:: Exercise goal ::
Where a line of the listing below includes the word "site", reproduce that line.

:: Supplied information ::
Calculated properties

formula, symmetry, case, theory, calculated E_gap (HOMO-LUMO) [eV], total spin magnetic moment of the cell [μ_B], largest on-site spin moment [μ_B]
RbAg3Se2, "P-3m1, no. 164", "Cl atom occupying a Se lattice site (Cl_Se), 1/12 substitution", DD-r2SCANH, 1.566, 1, 0.150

Ca3ZnAl3 in C2/m was studied in DFT-r2SCAN, where its mean Bader basin volume (Ca) equals 16.1 Å³, its mean Bader basin volume (Zn) equals 28.1 Å³ and its mean Bader basin volume (Al) equals 33.8 Å³. MnGeO3 ilmenite was studied in r2SCAN+U, where its largest spin moment within a sphere equals 4.16 μB. Experiment gives it an ordered moment of 4.6 μB (for Mn, 4.2 K, time-of-flight neutron powder diffraction). Within DFT-r2SCAN, the Ba-Sc-Pt-Al compound BaScPt2Al in I-4m2, no. 119 is found to have a volume of 23 Å³/atom. CaRhPtGe2 (calcium rhodium platinum germanide) in I-4m2, no. 119 was studied in DFT-r2SCAN, where its nearest neighbours (Pt–Ge) equals 2.48 Å, its nearest neighbours (Rh–Ge) equals 2.48 Å and its nearest neighbours (Ca–Ge) equals 3.20 Å. the Y-Mg-Rh-Sn compound Y2MgRh4Sn3 in P-4m2, no. 115 was studied in DFT-r2SCAN, where its reflectance (450 nm) equals 49 %, its reflectance (550 nm) equals 53 %, its reflectance (633 nm) equals 51 % and its reflectance (650 nm) equals 51 %. Ba2Pt2Au in C2/c was studied in DFT-r2SCAN, where its nearest neighbours (Pt–Pt) equals 2.75 Å, its nearest neighbours (Pt–Au) equals 2.81 Å and its nearest neighbours (Ba–Pt) equals 3.14 Å. SmSF in P4/nmm, no. 129 was studied in GW (G0W0@r2SCAN) (remark: 4f levels left out), where its calculated least direct gap equals 2.88 eV, its quasiparticle weight at valence top equals 0.79 and its quasiparticle weight at conduction bottom equals 0.82. Measurements on it find a band gap of 2.53 eV (optical absorption edge). Within r2SCAN+U, ZnMnFe4O8 in F-43m is found to have a net magnetic moment of 1.1 μB/atom. In the lab, Mn0.5Zn0.5Fe2O4 (alloy, spinel, Fd-3m) shows a saturation moment per atom of 1 μB.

:: Written answer ::
formula, symmetry, case, theory, calculated E_gap (HOMO-LUMO) [eV], total spin magnetic moment of the cell [μ_B], largest on-site spin moment [μ_B]
RbAg3Se2, "P-3m1, no. 164", "Cl atom occupying a Se lattice site (Cl_Se), 1/12 substitution", DD-r2SCANH, 1.566, 1, 0.150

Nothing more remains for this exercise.